The Kellers' gift will endow and name the University's recently created Center for Innovation in Engineering Education in addition to supporting other initiatives in engineering and ecology.
The new center fosters teaching and student projects that cross conventional academic disciplines, preparing students in all fields -- within engineering and across the natural sciences, humanities and social sciences -- to work side by side to solve problems.
"Major issues facing society today -- energy, environment, health, security -- require a mix of technological, political, economic and historical perspectives," said President Shirley M. Tilghman. "The Kellers, in their tremendous generosity, recognize that need and have given us an exceptionally strong foundation on which to integrate engineering into a liberal arts education."
The gift builds on Princeton's longstanding strength in educating engineers who are broadly grounded in the liberal arts and can reach beyond purely technical approaches to achieve wise and creative solutions. The new center also seeks to extend those connections by creating and supporting engineering courses that attract liberal arts students. For all students, the center emphasizes entrepreneurship, leadership and service.
This initiative comes at a time when studies of the engineering profession and economic competitiveness, including two recent reports from the National Academies, are calling for better integration of technical problem solving within a general education. "With its strengths in both engineering and the liberal arts, Princeton is in a unique position to respond to the need for a new approach to engineering education," said H. Vincent Poor, dean of engineering. "The gift from Dennis and Connie Keller will help set a standard that we expect will have an impact well beyond Princeton."

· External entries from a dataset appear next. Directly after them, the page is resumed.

Y<sub>2</sub>PdSe (space group Cmcm) by r2SCAN+rVV10 -> calculated energy gap 0.00 eV
Gd<sub>3</sub>CuO<sub>6</sub> (space group P-1), temperature: 300 by r2SCAN+U (remark: without scattering by spins) -> r2SCAN+U Boltzmann-transport lattice thermal conductivity κ<sub>l</sub> along the highest-κ direction at 300 K 4.18 W m⁻¹ K⁻¹, orientation-averaged κ<sub>ph</sub> at 300 K with all elements monoisotopic (Boltzmann transport, r2SCAN with a Hubbard U correction) 3.84 W m⁻¹ K⁻¹, κ<sub>ph</sub>,a (300 K, r2SCAN+U BTE) 4.13 W m⁻¹ K⁻¹, lattice thermal conductivity along the b axis at 300 K (BTE, r2SCAN+U) 4.04 W m⁻¹ K⁻¹, phonon thermal conductivity in the c direction at 300 K from the BTE with r2SCAN+U force constants 3.36 W m⁻¹ K⁻¹
Cd<sub>4</sub>GeS<sub>6</sub> (space group Cc) by AMSET without the carriers' screening of phonons (r2SCAN's bands fitted to HSE06's, with spin-orbit coupling) -> ratio of POP to total scattering rate for electrons in the pristine crystal at T = 300 K 97 %, n-type power factor anisotropy at 300 K (AMSET, best-axis peak over worst-axis value at the same doping) 1.1, maximum n-type power factor along the best axis at 300 K (AMSET) 1.8 μW/(cm K²), σ (AMSET, n<sub>e</sub> = 10¹⁹ cm⁻³, T = 300 K) 103 S/cm, μ<sub>n</sub> from AMSET at 300 K and 10¹⁹ electrons/cm³ 64 cm²/Vs
Ta<sub>2</sub>SiC (space group P6<sub>3</sub>/mmc) by r²SCAN -> calculated energy gap 0.00 eV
monoclinic silicon(IV) oxide (SiO2) (#8) by GGA-PBE => minimum pair distance r_min around Si sites 1.614 Å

Calculated properties

ordered Na2Se0.75S0.25 (Pm-3m, cubic) was studied in DFT-HSE06, where its theoretical band gap equals 3.10 eV.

First-principles data

Crystal; Symmetry; System; experimental value; Theory; Remark; Result
tetragonal BaSr2Sn3O9; P4/mmm; ε = +2.4% along [110], all other strain components zero; -; PET-OMAD-S (machine-learned potential); -; "E_strain 6.293 meV per atom; uniaxial stress (+ tensile, − compressive) 6.031 GPa"
orthorhombic Ta2WMo2; Fmmm; +0.8% [001] uniaxial strain; -; PET-OMAD-S (machine-learned potential); -; V/N 16.3 Å^3/atom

The pursuit of innovation in engineering education has a personal resonance for Dennis Keller, a charter trustee and vice chair of the executive committee of the Princeton University board of trustees. Keller is the founding chairman of DeVry Inc., one of the world's largest publicly held higher education organizations. DeVry provides educational opportunities to more than 100,000 students worldwide, with an emphasis on preparing them for careers in technology, healthcare, business and management.